Ch. 2 HTF, STAT 789, Summer 2005

Introduction to Local Methods for Regression and Classification

Here I provide comments about some parts of Ch. 2 of HTF that I didn't cover (enough) previously, but I still won't attempt to cover everything that is in the chapter.

nearest neighbors methods

Suppose that there are p explanatory variables and we have a training set consisting of n observations of the form

( x_i, y_i ),

where x_i is the p-dimensional vector of explanatory variable values for the ith observation, and y_i is the response variable value for the ith observation. To estimate the value of E(Y|x) for a given point x, or to predict a value of Y at that point, the method of k nearest neighbors averages the y_i values corresponding to k x_i values which are closest to x. To determine closeness, usually Euclidean distance is used, but other metrics can be used instead.

Typically, one should standardize the variables by dividing all of the values for the jth explanatory variable by the sample standard deviation of the n observed values of the jth explanatory variable (otherwise a variable like number of children would tend to have little influence in determining the nearest neighbors compared to a variables like salary (in dollars), and it would matter whether one used salary (in dollars) or salary (in thousands of dollars). It's possible that appreciably better results could be obtained if one didn't let all of the standardized predictors contribute equally to the distances that are used, since some of the predictors may be "noise variables" which have little or no influence on the response. (But if one uses a distance measure which incorporate weights, I don't know of a good way to efficiently adjust the weights to achieve (near) optimal performance.)

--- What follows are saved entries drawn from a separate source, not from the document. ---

Estimated by a model fitted to DFT

When Pnma BaCl2(001) on Pnma BaSi2O5(100) is calculated with estimated r2SCAN+rVV10, the interfacial work of separation is 0.81 J m-2.
When the HfMo2(110) (Fd-3m)/YPt2(110) (Fd-3m) interface is calculated with estimated r2SCAN+rVV10, the interfacial work of separation is 4.7 J m-2.
We ran estimated r2SCAN+rVV10 on the Y2BiO2(001) (I4/mmm)/Hf2Ge(211) (I4/mcm) interface and found that its interfacial work of separation is 2.16 J m-2.
We ran estimated r2SCAN+rVV10 on the In(101) (I4/mmm)/CoPt(100) (P4/mmm) interface and found that its interfacial work of separation is 2.98 J m-2.
When the RuO2(110) (P42/mnm)/SnS2(0001) (P-3m1) interface is calculated with estimated r2SCAN+rVV10 (remark: this method failed a lab check: work of separation), the interfacial work of separation is 0.34 J m-2.
We ran estimated r2SCAN+rVV10 on the ZnPdF6(01-12) (R-3)/ScAl3N4(010) (Cm) [wurtzite (11-20)] interface and found that its interfacial work of separation is 3.62 J m-2.
We ran estimated r2SCAN+rVV10 on the Ta(110) (Im-3m)/Bi2TeO5(100) (Aem2) interface (remark: this method failed a lab check: work of separation) and found that its interfacial work of separation is 3.62 J m-2.
We ran estimated r2SCAN+rVV10 on the ErMg(100) (Pm-3m)/NbRuSb(100) (F-43m) interface (remark: this method failed a lab check: work of separation) and found that its interfacial work of separation is 2.89 J m-2.
When the HfGe2(021) (Cmcm)/Xe(111) (Fm-3m) interface is calculated with estimated r2SCAN+rVV10 (remark: this method failed a lab check: work of separation), the interfacial work of separation is 0.23 J m-2.
We ran estimated r2SCAN+rVV10 on the MnPd(110) (P4/mmm)/PrHg(110) (Pm-3m) interface and found that its interfacial work of separation is 2.39 J m-2.
When the MoO2(100) (P42/mnm)/Nb6C5(021) (C2/m) interface is calculated with estimated r2SCAN+rVV10, the interfacial work of separation is 2.26 J m-2.
When Im-3m Cr(111) on Fm-3m PbSe(111) is calculated with estimated r2SCAN+rVV10 (remark: this method failed a lab check: work of separation), the interfacial work of separation is 1.73 J m-2.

By choosing different values for k, one can obtain different predicted values. So an obvious question is

How should one select the value of k?

If the goal is to minimize the mean squared prediction error, then what won't typically work well is to select the value of k which minimizes the average squared error for the observations in the training sample, because the average squared error is 0 for the case of k = 1. Instead, one should choose the value of k which minimizes the average squared error on an independent validation set (which some refer to as a test set), or one should use cross-validation.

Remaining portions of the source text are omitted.